Ros writes under the pen name Amanda McKittrick Ros, possibly in an attempt to suggest a connection to the noble de Ros family of County Down. She is strongly influenced by the novelist Marie Corelli. She writes, “My chief object of writing is and always has been, to write if possible in a strain all my own. This I find is why my writings are so much sought after.” She imagines “the million and one who thirst for aught that drops from my pen,” and predicts that she will “be talked about at the end of a thousand years.”
Ros’s “admirers” include Aldous Huxley, Siegfried Sassoon, C. S. Lewis and Mark Twain. The publication of her novel Irene Iddesleigh is financed by her husband in 1897 as a gift to her on their tenth wedding anniversary. Twain considers the novel “one of the greatest unintentionally humorous novels of all time.” A reader sends a copy of the novel to humorist Barry Pain, who in an 1898 review calls it “a thing that happens once in a million years,” and sarcastically terms it “the book of the century.” He reports that he is initially entertained, but soon “shrank before it in tears and terror.” Ros retorts in her preface to Delina Delaney by branding Pain a “clay crab of corruption,” suggesting that he is so hostile only because he is secretly in love with her. But Ros claims to make enough money from her second novel, Delina Delaney, to build a house, which she names Iddesleigh.

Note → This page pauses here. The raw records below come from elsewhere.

| 120 | 3.71 | Br 86% | 0.35 | 1.16 | 0.83 | 0.78 |
| 121 | 3.75 | Br 85% | 0.70 | 1.23 | 0.90 | 0.94 |
| 122 | 3.77 | Br 87% | 0.89 | 1.10 | 0.75 | 0.91 |
| 123 | 3.78 | Br 83% | 1.02 | 1.34 | 0.98 | 1.11 |
| 124 | 3.81 | Br 83% | 1.20 | 0.69 | 0.70 | 0.87 |
| 125 | 3.83 | Br 87% | 1.26 | 0.84 | 1.27 | 1.13 |
| 126 | 3.94 | Br 78% | 0.98 | 1.02 | −0.07 | 0.64 |
| 127 | 3.96 | Br 85% | 0.74 | 0.97 | 0.66 | 0.79 |
| 128 | 3.98 | Br 73% | 0.96 | 1.59 | 0.88 | 1.14 |
| 129 | 4.01 | Br 74% | 1.04 | 1.35 | 0.66 | 1.01 |
| 130 | 4.05 | Br 73% | 1.09 | 1.33 | 0.93 | 1.12 |
| 131 | 4.06 | Br 77% | 1.09 | 1.33 | 0.93 | 1.12 |
| 132 | 4.16 | Br 79% | 0.74 | 0.91 | 0.97 | 0.87 |
| 133 | 4.19 | Br 80% | 1.07 | 0.68 | 0.60 | 0.78 |
| 134 | 4.21 | Br 74% | 1.19 | 1.14 | 0.84 | 1.05 |
| 135 | 4.23 | Br 74% | 0.66 | 0.88 | 0.82 | 0.79 |
| 136 | 4.28 | Br 76% | 0.88 | 0.85 | 0.54 | 0.76 |
| 137 | 4.30 | Br 73% | 0.62 | 1.06 | 0.56 | 0.75 |
| 138 | 4.37 | Br 69% | 0.99 | 0.96 | 0.58 | 0.84 |
| 139 | 4.39 | Br 81% | 1.10 | 0.90 | 0.76 | 0.92 |
| 140 | 4.41 | Br 76% | 0.82 | 0.68 | 0.56 | 0.68 |
| 141 | 4.45 | Br 65% | 1.15 | 0.52 | 0.95 | 0.87 |
| 142 | 4.49 | Br 73% | 1.38 | 0.64 | 0.72 | 0.92 |
| 143 | 4.55 | Br 74% | 0.73 | 0.53 | 0.96 | 0.74 |
| 144 | 4.58 | Br 77% | 0.83 | 0.93 | 1.00 | 0.92 |
| 145 | 4.61 | Br 76% | 1.17 | 0.61 | 0.88 | 0.89 |
| 146 | 4.65 | Br 77% | 0.76 | 0.78 | 0.73 | 0.76 |
| 147 | 4.73 | Br 78% | 0.75 | 0.61 | 1.01 | 0.79 |
| 148 | 4.75 | Br 76% | 0.96 | 0.47 | 0.91 | 0.78 |
| 149 | 4.78 | Br 63% | 1.40 | 0.41 | 0.31 | 0.70 |
| 150 | 4.85 | Br 75% | 1.13 | 0.50 | 0.48 | 0.70 |
| 151 | 4.87 | Br 73% | 0.84 | 0.70 | 0.33 | 0.62 |
| 152 | 4.90 | Br 79% | 0.49 | 0.47 | 0.89 | 0.62 |
| 153 | 4.93 | Br 75% | 0.99 | 0.77 | 0.55 | 0.77 |
| 154 | 5.00 | Br 72% | 0.63 | 0.64 | 0.63 | 0.64 |
| 155 | 5.06 | Br 57% | 0.89 | 0.25 | 0.75 | 0.63 |
| 156 | 5.09 | Br 74% | 0.80 | 0.63 | 0.52 | 0.65 |
| 157 | 5.16 | Br 70% | 0.90 | 0.83 | 0.35 | 0.69 |
| 158 | 5.19 | Br 72% | 0.86 | 0.62 | 0.45 | 0.64 |
| 159 | 5.24 | Br 74% | 0.57 | 0.89 | 0.78 | 0.75 |
| 160 | 5.27 | Br 60% | 0.78 | 0.53 | 0.54 | 0.61 |
| 161 | 5.35 | Br 75% | 0.70 | 0.77 | 0.85 | 0.77 |
| 162 | 5.40 | Br 67% | 0.80 | 0.42 | 0.58 | 0.60 |
| 163 | 5.48 | Br 75% | 0.84 | 0.70 | 0.64 | 0.73 |
| 164 | 5.63 | Br 62% | 0.15 | 1.26 | 0.52 | 0.65 |
| 165 | 5.69 | Br 70% | 0.60 | 0.99 | 0.68 | 0.75 |
| 166 | 5.81 | Br 78% | 0.11 | 1.04 | 0.50 | 0.55 |
| 167 | 5.94 | Br 55% | 0.48 | 0.62 | 0.53 | 0.54 |
| 168 | 6.06 | Br 53% | 0.45 | 1.28 | 0.34 | 0.69 |
| 169 | 6.11 | Br 53% | 0.18 | 1.32 | 0.30 | 0.60 |
| 170 | 6.13 | Br 56% | −0.48 | 1.02 | 0.15 | 0.23 |
| 171 | 6.31 | Br 52% | 0.56 | 0.86 | 0.42 | 0.61 |
| 172 | 6.37 | Br 52% | 0.61 | 0.70 | 0.61 | 0.64 |
| 173 | 6.45 | Zn 50% | 0.62 | 0.88 | 0.62 | 0.71 |
| 174 | 6.84 | Zn 55% | 0.33 | 0.90 | 0.36 | 0.53 |
| 175 | 6.95 | Zn 58% | 0.17 | 1.56 | −0.09 | 0.55 |
| 176 | 7.14 | Zn 58% | 0.13 | 0.75 | 0.11 | 0.33 |
| 177 | 7.31 | Zn 59% | 0.56 | 0.40 | 0.20 | 0.38 |
| 178 | 7.33 | Zn 58% | 0.86 | 0.48 | 0.44 | 0.59 |
| 179 | 7.56 | Zn 60% | 1.00 | 0.76 | 0.59 | 0.78 |
| 180 | 7.62 | Zn 60% | 0.55 | 0.34 | 0.60 | 0.49 |

Over the whole mesh, with the branches numbered by frequency at each wave vector:

| Branch | Range (THz) | Mean γ | Its standard deviation | Heat capacity at 300 K (k) | Mostly |
| --- | --- | --- | --- | --- | --- |
| 1 | 0.08i to 0.66 | 3.30 | 4.26 | 0.979 | Br 49% |
| 2 | 0.15 to 0.69 | 1.99 | 1.01 | 0.999 | Br 49% |
| 3 | 0.21 to 0.72 | 2.20 | 1.28 | 0.999 | Br 45% |
| 4 | 0.46 to 0.76 | 1.48 | 0.63 | 0.999 | Br 45% |
| 5 | 0.56 to 0.79 | 1.65 | 0.66 | 0.999 | Br 45% |
| 6 | 0.70 to 0.83 | 1.51 | 0.57 | 0.999 | Br 45% |
| 7 | 0.72 to 0.85 | 1.42 | 0.46 | 0.999 | Br 45% |
| 8 | 0.77 to 0.89 | 1.37 | 0.39 | 0.999 | Br 46% |
| 9 | 0.81 to 0.91 | 1.29 | 0.38 | 0.998 | Br 47% |
| 10 | 0.86 to 0.94 | 1.31 | 0.36 | 0.998 | Br 48% |
| 11 | 0.89 to 0.97 | 1.37 | 0.30 | 0.998 | Br 49% |
| 12 | 0.92 to 0.99 | 1.44 | 0.29 | 0.998 | Br 51% |
| 13 | 0.95 to 1.02 | 1.54 | 0.31 | 0.998 | Br 50% |
| 14 | 0.98 to 1.05 | 1.51 | 0.26 | 0.998 | Br 52% |
| 15 | 1.02 to 1.07 | 1.48 | 0.20 | 0.998 | Br 54% |
| 16 | 1.05 to 1.09 | 1.47 | 0.20 | 0.998 | Br 53% |
| 17 | 1.07 to 1.12 | 1.55 | 0.21 | 0.997 | Br 53% |
| 18 | 1.09 to 1.13 | 1.48 | 0.25 | 0.997 | Br 54% |
| 19 | 1.11 to 1.16 | 1.50 | 0.23 | 0.997 | Br 55% |
| 20 | 1.13 to 1.18 | 1.49 | 0.25 | 0.997 | Br 55% |
| 21 | 1.15 to 1.21 | 1.46 | 0.24 | 0.997 | Br 56% |
| 22 | 1.18 to 1.23 | 1.48 | 0.18 | 0.997 | Br 56% |
| 23 | 1.20 to 1.26 | 1.47 | 0.20 | 0.997 | Br 56% |
| 24 | 1.22 to 1.28 | 1.46 | 0.24 | 0.997 | Br 58% |
| 25 | 1.23 to 1.29 | 1.45 | 0.20 | 0.997 | Br 59% |
| 26 | 1.26 to 1.31 | 1.46 | 0.16 | 0.996 | Br 60% |
| 27 | 1.28 to 1.33 | 1.42 | 0.16 | 0.996 | Br 61% |
| 28 | 1.31 to 1.35 | 1.44 | 0.18 | 0.996 | Br 60% |
| 29 | 1.33 to 1.37 | 1.44 | 0.16 | 0.996 | Br 61% |
| 30 | 1.35 to 1.40 | 1.36 | 0.17 | 0.996 | Br 62% |
| 31 | 1.38 to 1.43 | 1.40 | 0.16 | 0.996 | Br 63% |
| 32 | 1.40 to 1.46 | 1.40 | 0.16 | 0.996 | Br 64% |
| 33 | 1.42 to 1.48 | 1.46 | 0.18 | 0.996 | Br 65% |
| 34 | 1.44 to 1.50 | 1.43 | 0.17 | 0.995 | Br 66% |
| 35 | 1.46 to 1.53 | 1.36 | 0.17 | 0.995 | Br 67% |
| 36 | 1.49 to 1.55 | 1.33 | 0.14 | 0.995 | Br 67% |
| 37 | 1.51 to 1.56 | 1.42 | 0.15 | 0.995 | Br 67% |
| 38 | 1.54 to 1.58 | 1.44 | 0.15 | 0.995 | Br 69% |
| 39 | 1.56 to 1.61 | 1.45 | 0.17 | 0.995 | Br 70% |
| 40 | 1.58 to 1.62 | 1.48 | 0.13 | 0.995 | Br 71% |
| 41 | 1.60 to 1.64 | 1.46 | 0.15 | 0.994 | Br 71% |
| 42 | 1.62 to 1.66 | 1.45 | 0.16 | 0.994 | Br 72% |
| 43 | 1.64 to 1.68 | 1.51 | 0.15 | 0.994 | Br 73% |
| 44 | 1.66 to 1.70 | 1.50 | 0.14 | 0.994 | Br 73% |
| 45 | 1.68 to 1.72 | 1.50 | 0.16 | 0.994 | Br 73% |
| 46 | 1.70 to 1.75 | 1.43 | 0.17 | 0.994 | Br 72% |
| 47 | 1.72 to 1.77 | 1.45 | 0.16 | 0.994 | Br 71% |
| 48 | 1.75 to 1.79 | 1.44 | 0.17 | 0.993 | Br 71% |
| 49 | 1.77 to 1.81 | 1.49 | 0.18 | 0.993 | Br 72% |
| 50 | 1.79 to 1.83 | 1.47 | 0.14 | 0.993 | Br 73% |
| 51 | 1.81 to 1.85 | 1.49 | 0.14 | 0.993 | Br 72% |
| 52 | 1.84 to 1.87 | 1.44 | 0.17 | 0.993 | Br 73% |
| 53 | 1.85 to 1.89 | 1.47 | 0.13 | 0.993 | Br 73% |
| 54 | 1.87 to 1.91 | 1.44 | 0.14 | 0.992 | Br 72% |
| 55 | 1.90 to 1.93 | 1.41 | 0.13 | 0.992 | Br 73% |
| 56 | 1.92 to 1.95 | 1.35 | 0.14 | 0.992 | Br 72% |
| 57 | 1.94 to 1.98 | 1.37 | 0.11 | 0.992 | Br 75% |
| 58 | 1.96 to 2.00 | 1.36 | 0.13 | 0.992 | Br 75% |
| 59 | 1.98 to 2.02 | 1.37 | 0.14 | 0.991 | Br 76% |
| 60 | 1.99 to 2.05 | 1.31 | 0.14 | 0.991 | Br 75% |
| 61 | 2.02 to 2.07 | 1.31 | 0.14 | 0.991 | Br 75% |
| 62 | 2.05 to 2.09 | 1.25 | 0.12 | 0.991 | Br 76% |
| 63 | 2.07 to 2.11 | 1.28 | 0.13 | 0.991 | Br 77% |
| 64 | 2.09 to 2.13 | 1.36 | 0.13 | 0.991 | Br 78% |
| 65 | 2.12 to 2.16 | 1.36 | 0.12 | 0.990 | Br 77% |
| 66 | 2.14 to 2.18 | 1.35 | 0.11 | 0.990 | Br 78% |
| 67 | 2.17 to 2.22 | 1.31 | 0.13 | 0.990 | Br 79% |
| 68 | 2.20 to 2.24 | 1.38 | 0.11 | 0.990 | Br 79% |
| 69 | 2.23 to 2.27 | 1.34 | 0.11 | 0.989 | Br 80% |
| 70 | 2.25 to 2.30 | 1.39 | 0.14 | 0.989 | Br 79% |
| 71 | 2.28 to 2.32 | 1.41 | 0.13 | 0.989 | Br 79% |
| 72 | 2.30 to 2.33 | 1.46 | 0.17 | 0.989 | Br 79% |
| 73 | 2.31 to 2.35 | 1.47 | 0.15 | 0.988 | Br 79% |
| 74 | 2.34 to 2.38 | 1.44 | 0.16 | 0.988 | Br 80% |
| 75 | 2.37 to 2.41 | 1.48 | 0.15 | 0.988 | Br 82% |
| 76 | 2.39 to 2.43 | 1.44 | 0.14 | 0.988 | Br 80% |
| 77 | 2.41 to 2.46 | 1.42 | 0.17 | 0.987 | Br 80% |
| 78 | 2.43 to 2.48 | 1.47 | 0.16 | 0.987 | Br 80% |
| 79 | 2.46 to 2.50 | 1.50 | 0.19 | 0.987 | Br 80% |
| 80 | 2.49 to 2.52 | 1.45 | 0.22 | 0.987 | Br 79% |
| 81 | 2.52 to 2.55 | 1.38 | 0.14 | 0.986 | Br 78% |
| 82 | 2.54 to 2.58 | 1.34 | 0.14 | 0.986 | Br 80% |
| 83 | 2.56 to 2.59 | 1.31 | 0.14 | 0.986 | Br 80% |
| 84 | 2.59 to 2.63 | 1.26 | 0.13 | 0.986 | Br 80% |
| 85 | 2.61 to 2.65 | 1.29 | 0.16 | 0.985 | Br 78% |
| 86 | 2.63 to 2.67 | 1.27 | 0.13 | 0.985 | Br 76% |
| 87 | 2.66 to 2.71 | 1.35 | 0.11 | 0.985 | Br 76% |
| 88 | 2.68 to 2.73 | 1.40 | 0.12 | 0.984 | Br 77% |
| 89 | 2.72 to 2.76 | 1.26 | 0.13 | 0.984 | Br 75% |
| 90 | 2.74 to 2.80 | 1.30 | 0.13 | 0.984 | Br 77% |
| 91 | 2.76 to 2.82 | 1.26 | 0.14 | 0.984 | Br 78% |
| 92 | 2.80 to 2.85 | 1.05 | 0.10 | 0.983 | Br 79% |
| 93 | 2.83 to 2.88 | 1.07 | 0.12 | 0.983 | Br 81% |
| 94 | 2.86 to 2.90 | 1.02 | 0.13 | 0.983 | Br 81% |
| 95 | 2.88 to 2.93 | 1.07 | 0.13 | 0.982 | Br 81% |
| 96 | 2.90 to 2.96 | 1.02 | 0.14 | 0.982 | Br 81% |
| 97 | 2.91 to 2.98 | 1.05 | 0.14 | 0.982 | Br 81% |
| 98 | 2.94 to 3.00 | 1.03 | 0.14 | 0.981 | Br 80% |
| 99 | 2.97 to 3.03 | 0.98 | 0.09 | 0.981 | Br 80% |
| 100 | 3.00 to 3.05 | 1.03 | 0.09 | 0.981 | Br 79% |
| 101 | 3.03 to 3.08 | 1.05 | 0.11 | 0.980 | Br 78% |
| 102 | 3.06 to 3.12 | 1.00 | 0.08 | 0.980 | Br 79% |
| 103 | 3.09 to 3.14 | 1.00 | 0.10 | 0.980 | Br 79% |
| 104 | 3.11 to 3.17 | 1.02 | 0.13 | 0.979 | Br 79% |
| 105 | 3.15 to 3.19 | 1.00 | 0.11 | 0.979 | Br 81% |
| 106 | 3.18 to 3.23 | 1.01 | 0.10 | 0.978 | Br 81% |
| 107 | 3.21 to 3.26 | 1.06 | 0.10 | 0.978 | Br 82% |
| 108 | 3.24 to 3.29 | 1.04 | 0.08 | 0.978 | Br 83% |
| 109 | 3.27 to 3.31 | 0.98 | 0.09 | 0.977 | Br 82% |
| 110 | 3.29 to 3.34 | 0.98 | 0.08 | 0.977 | Br 81% |
| 111 | 3.32 to 3.37 | 1.00 | 0.08 | 0.976 | Br 82% |
| 112 | 3.35 to 3.40 | 1.03 | 0.09 | 0.976 | Br 83% |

In Ros’s last novel, Helen Huddleson, all the characters are named after various fruits: Lord Raspberry, Cherry Raspberry, Sir Peter Plum, Christopher Currant, the Earl of Grape, Madame Pear. Of Pear, Ros writes, “she had a swell staff of sweet-faced helpers swathed in stratagem, whose members and garments glowed with the lust of the loose, sparkled with the tears of the tortured, shone with the sunlight of bribery, dangled with the diamonds of distrust, slashed with sapphires of scandals…”
Ros believes that her critics lack sufficient intellect to appreciate her talent and is convinced that they conspire against her for revealing the corruption of society’s ruling classes, thereby disturbing “the bowels of millions.”

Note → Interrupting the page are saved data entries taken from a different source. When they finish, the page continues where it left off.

      0.71415      2.69369      2.46325        -0.000563      0.000000     -0.000848
      7.99962      2.69369      2.09010         0.000852     -0.000000     -0.000063
      5.01866      1.32482      5.79015        -0.000033     -0.000580      0.000806
      3.30955      1.36887      0.64884         0.000033      0.000580     -0.000806
      5.41818      1.36397      2.52227         0.002036     -0.000422      0.002008
      2.91003      1.32972      3.91671        -0.002036      0.000422     -0.002008
      3.30955      4.01851      0.64884         0.000033     -0.000580     -0.000806
      5.01866     -1.32483      5.79015        -0.000033      0.000580      0.000806
      0.00000      1.34724      0.00000        -0.000000     -0.000012     -0.000000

Andrew Ross dies in 1917, and Ros marries Thomas Rodgers, a County Down farmer, in 1922.
Belfast Public Libraries have a large collection of manuscripts, typescripts and first editions of Ros’s work. Manuscript copies include Irene Iddesleigh, Sir Benjamin Bunn and Six Months in Hell. Typescript versions of all the above are held together with Rector Rose, St. Scandal Bags and The Murdered Heiress among others. The collection of first editions covers all her major works including volumes of her poetry, Fumes of Formation and Poems of Puncture, together with lesser-known pieces such as Kaiser Bill and Donald Dudley: The Bastard Critic. The collection includes hundreds of letters addressed to Ros, many with her own comments in the margins. Also included are typed copies of her letters to newspapers, correspondence with her admiring publisher T. S. Mercer, an album of newspaper cuttings and photographs, and a script for a BBC broadcast from July 1943.

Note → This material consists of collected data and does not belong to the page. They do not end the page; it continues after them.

Fr2 0.00012 0.00035 -0.00040
Fr3 -0.00267 -0.00465 -0.00263
Fr4 0.00200 -0.00458 -0.00237
Fr5 0.00255 -0.00632 0.00194
Fr6 0.00021 -0.00022 0.00002

Pd8 moved by -0.00196 -0.00131 0.01481
Pd1 0.01937 -0.00272 0.03741
Pd2 0.00028 0.00308 0.00300
Pd3 -0.01687 0.00220 -0.00766
Pd4 0.02095 0.00792 0.04005
Pd5 0.00179 0.00383 0.00034
Pd6 -0.00099 -0.00536 0.00035
Pd7 -0.02282 -0.01395 0.03963
Pd8 0.02136 0.01260 -0.15975
Pd9 -0.02125 -0.00427 0.03771
Pd10 -0.00211 -0.00250 0.00354
Fr1 -0.00187 -0.00568 0.00128
Fr2 0.00049 0.00035 -0.00051
Fr3 0.00114 0.00477 0.00175
Fr4 -0.00130 0.00503 0.00184
Fr5 0.00166 -0.00483 0.00081
Fr6 0.00016 -0.00033 0.00019

Pd8 moved by 0.00196 0.00131 -0.01481
Pd1 -0.02029 0.01490 -0.03859
Pd2 -0.00157 0.00458 0.00065
Pd3 0.01784 0.00093 0.00689
Pd4 -0.01856 0.00336 -0.03768
Pd5 -0.00005 0.00268 -0.00227
Pd6 0.00153 -0.00344 -0.00395
Pd7 0.02097 0.00234 -0.03728
Pd8 -0.02181 -0.01567 0.15998
Pd9 0.02242 -0.00688 -0.04026
Pd10 0.00058 -0.00366 -0.00110
Fr1 0.00116 0.00575 -0.00109
Fr2 -0.00037 0.00033 -0.00025
Fr3 -0.00208 -0.00440 -0.00162
Fr4 0.00158 -0.00535 -0.00215
Fr5 -0.00165 0.00477 -0.00109
Fr6 0.00031 -0.00017 -0.00017

Pd9 moved by 0.01500 0.00002 -0.00001
Pd1 0.08560 0.00728 -0.00130
Pd2 -0.00117 0.00378 0.00191
Pd3 0.01507 0.00265 0.02195
Pd4 -0.00040 0.00560 0.00042
Pd5 0.01471 -0.00329 0.02134
Pd6 0.01615 -0.00118 -0.02366
Pd7 0.00036 -0.00590 -0.00055
Pd8 0.01395 -0.00173 -0.01974
Pd9 -0.14783 -0.00267 -0.00045
Pd10 -0.00031 -0.00262 0.00057
Fr1 -0.00352 -0.00067 -0.00007
Fr2 -0.00014 0.00050 -0.00023
Fr3 0.00678 -0.00152 0.00014
Fr4 0.00026 -0.00022 -0.00020
Fr5 -0.00004 0.00010 -0.00015
Fr6 0.00054 -0.00004 0.00001

Pd9 moved by -0.01500 -0.00002 0.00001
Pd1 -0.08512 0.00617 0.00230
Pd2 -0.00006 0.00381 0.00163
Pd3 -0.01404 0.00070 -0.02193
Pd4 0.00140 0.00534 -0.00025
Pd5 -0.01308 0.01005 -0.02390
Pd6 -0.01530 -0.00754 0.01937
Pd7 -0.00046 -0.00497 0.00026
Pd8 -0.01455 -0.00135 0.02074
Pd9 0.14707 -0.01035 0.00049
Pd10 -0.00125 -0.00349 0.00175
Fr1 0.00277 0.00057 0.00032
Fr2 0.00026 0.00016 -0.00054
Fr3 -0.00766 0.00162 0.00009
Fr4 0.00005 -0.00026 -0.00018
Fr5 0.00002 -0.00004 -0.00016
Fr6 -0.00007 -0.00044 0.00001

Pd9 moved by -0.00001 0.01500 -0.00006
Pd1 0.00037 0.01260 0.00172
Pd2 -0.00071 0.00282 0.00246
Pd3 0.00284 0.00413 0.00216
Pd4 0.00060 0.00463 -0.00057
Pd5 -0.00688 0.00917 -0.01372
Pd6 0.00373 -0.00241 -0.00853
Pd7 0.00049 -0.00654 -0.00030
Pd8 -0.00135 -0.00086 0.00108
Pd9 0.00379 -0.05042 0.00986
Pd10 -0.00115 -0.00402 0.00107
Fr1 -0.00089 0.02324 0.00558
Fr2 0.00003 0.00093 -0.00097
Fr3 -0.00129 0.00811 0.00039
Fr4 0.00015 -0.00043 -0.00095
Fr5 0.00003 -0.00044 0.00066
Fr6 0.00022 -0.00046 0.00006

Pd9 moved by 0.00001 -0.01500 0.00006
Pd1 0.00012 -0.00078 -0.00079
Pd2 -0.00049 0.00482 0.00101
Pd3 -0.00194 -0.00095 -0.00308
Pd4 0.00034 0.00641 0.00080
Pd5 0.00842 -0.00277 0.01183
Pd6 -0.00323 -0.00655 0.00527
Pd7 -0.00057 -0.00439 0.00000
Pd8 0.00098 -0.00229 -0.00105
Pd9 -0.00417 0.03870 -0.00959
Pd10 -0.00041 -0.00214 0.00119
Fr1 0.00010 -0.02248 -0.00513
Fr2 0.00009 -0.00029 0.00021
Fr3 0.00040 -0.00772 -0.00019
Fr4 0.00017 -0.00004 0.00054
Fr5 -0.00006 0.00048 -0.00100
Fr6 0.00025 -0.00004 -0.00001

Pd9 moved by -0.00196 -0.00131 0.01481
Pd1 -0.01277 0.00573 -0.00367
Pd2 -0.00017 0.00378 0.00391
Pd3 0.01978 0.00333 0.03924
Pd4 0.00091 0.00495 0.00286
Pd5 0.02057 -0.00733 0.03776
Pd6 -0.02177 -0.00915 0.03784
Pd7 -0.00044 -0.00564 0.00175
Pd8 -0.02200 -0.00022 0.04056
Pd9 0.01805 0.00608 -0.15970
Pd10 -0.00117 -0.00409 0.00281
Fr1 -0.00003 0.00430 -0.00204
Fr2 -0.00007 0.00136 0.00007
Fr3 -0.00109 -0.00167 -0.00123
Fr4 0.00014 0.00033 -0.00009
Fr5 -0.00007 -0.00024 -0.00033
Fr6 0.00015 -0.00148 0.00025

Pd9 moved by 0.00196 0.00131 -0.01481
Pd1 0.01322 0.00578 0.00456
Pd2 -0.00099 0.00389 -0.00057
Pd3 -0.01745 0.00006 -0.03792
Pd4 0.00004 0.00615 -0.00245
Pd5 -0.02035 0.01451 -0.04163
Pd6 0.02422 0.00071 -0.04403
Pd7 0.00036 -0.00533 -0.00201
Pd8 0.01982 -0.00275 -0.03765
Pd9 -0.01869 -0.01856 0.16000
Pd10 -0.00039 -0.00208 -0.00056
Fr1 -0.00072 -0.00439 0.00225
Fr2 0.00018 -0.00073 -0.00088
Fr3 0.00020 0.00211 0.00139
Fr4 0.00018 -0.00080 -0.00027
Fr5 0.00005 0.00029 0.00002
Fr6 0.00031 0.00103 -0.00025

Pd10 moved by 0.01500 0.00002 -0.00001
Pd1 -0.00032 0.00580 0.00077
Pd2 0.10836 0.00535 0.00077
Pd3 -0.00030 0.00146 0.00049
Pd4 0.01443 -0.00181 0.02158
Pd5 0.01399 0.00500 0.01826
Pd6 0.01426 -0.00216 -0.02027
Pd7 0.01595 -0.00518 -0.02194
Pd8 0.00093 -0.00086 -0.00103
Pd9 0.00020 -0.00585 -0.00027
Pd10 -0.16914 0.00553 0.00134
Fr1 -0.00030 0.00002 0.00025
Fr2 0.00310 -0.00582 0.00105
Fr3 -0.00045 0.00029 -0.00001
Fr4 0.00025 0.00049 -0.00030
Fr5 -0.00001 0.00115 0.00076
Fr6 -0.00098 -0.00334 -0.00145

Pd10 moved by -0.01500 -0.00002 0.00001
Pd1 0.00082 0.00573 0.00005
Pd2 -0.10959 0.00378 0.00276
Pd3 0.00124 0.00177 -0.00119
Pd4 -0.01347 0.01319 -0.02210
Pd5 -0.01235 0.00162 -0.01936
Pd6 -0.01384 -0.00675 0.01754
Pd7 -0.01578 -0.00581 0.02082
Pd8 -0.00140 -0.00222 0.00128
Pd9 -0.00073 -0.00510 0.00047
Pd10 0.16740 -0.01335 0.00096
Fr1 -0.00046 -0.00013 -0.00001
Fr2 -0.00296 0.00626 -0.00172
Fr3 -0.00044 0.00020 0.00022
Fr4 0.00006 -0.00094 -0.00012
Fr5 -0.00002 -0.00110 -0.00112
Fr6 0.00151 0.00290 0.00152

Pd10 moved by -0.00001 0.01500 -0.00006
Pd1 0.00022 0.00506 0.00002
Pd2 -0.00108 0.01230 0.00373
Pd3 0.00037 0.00126 0.00012
Pd4 -0.00627 0.01144 -0.01143
Pd5 0.00238 0.00540 0.00078
Pd6 0.00168 -0.00378 -0.00612
Pd7 0.00052 -0.00422 -0.00213
Pd8 -0.00088 -0.00363 0.00039
Pd9 0.00017 -0.00642 -0.00097
Pd10 0.00890 -0.03978 0.01084
Fr1 -0.00033 -0.00008 -0.00036
Fr2 -0.00382 0.00799 -0.00162
Fr3 -0.00040 0.00001 0.00037
Fr4 0.00022 0.00012 0.00008
Fr5 0.00061 0.00208 0.00069
Fr6 -0.00228 0.01242 0.00563

Pd10 moved by 0.00001 -0.01500 0.00006
Pd1 0.00023 0.00651 0.00088
Pd2 -0.00011 -0.00497 -0.00024
Pd3 0.00061 0.00199 -0.00091
Pd4 0.00715 -0.00042 0.01157
Pd5 -0.00077 0.00106 -0.00265
Pd6 -0.00106 -0.00498 0.00253
Pd7 -0.00071 -0.00673 0.00211
Pd8 0.00038 0.00052 -0.00022
Pd9 -0.00068 -0.00454 0.00114
Pd10 -0.01027 0.03370 -0.00861
Fr1 -0.00042 -0.00001 0.00058
Fr2 0.00400 -0.00746 0.00091
Fr3 -0.00048 0.00045 -0.00018
Fr4 0.00011 -0.00055 -0.00047
Fr5 -0.00065 -0.00205 -0.00103
Fr6 0.00265 -0.01256 -0.00541

Pd10 moved by -0.00196 -0.00131 0.01481
Pd1 0.00041 0.00461 0.00271
Pd2 -0.01596 0.00327 -0.00267
Pd3 0.00150 0.00132 0.00077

A few enthusiasts have kept Ros’s legend alive. A biography, O Rare Amanda!, is published in 1954. A collection of her most memorable passages is published in 1988 under the title Thine in Storm and Calm. In 2007 her life and works are fêted at a Belfast literary festival.
Denis Johnston, the Irish playwright, writes a radio play entitled Amanda McKittrick Ros which is broadcast on BBC Home Service radio on July 27, 1943 and subsequently. The play is published in The Dramatic Works of Denis Johnston vol. 3. He acquires a collection of papers from Ros including the unfinished typescript of Helen Huddleson. These can now be seen as part of the Denis Johnston collection in the library of the Ulster University at Coleraine, Northern Ireland.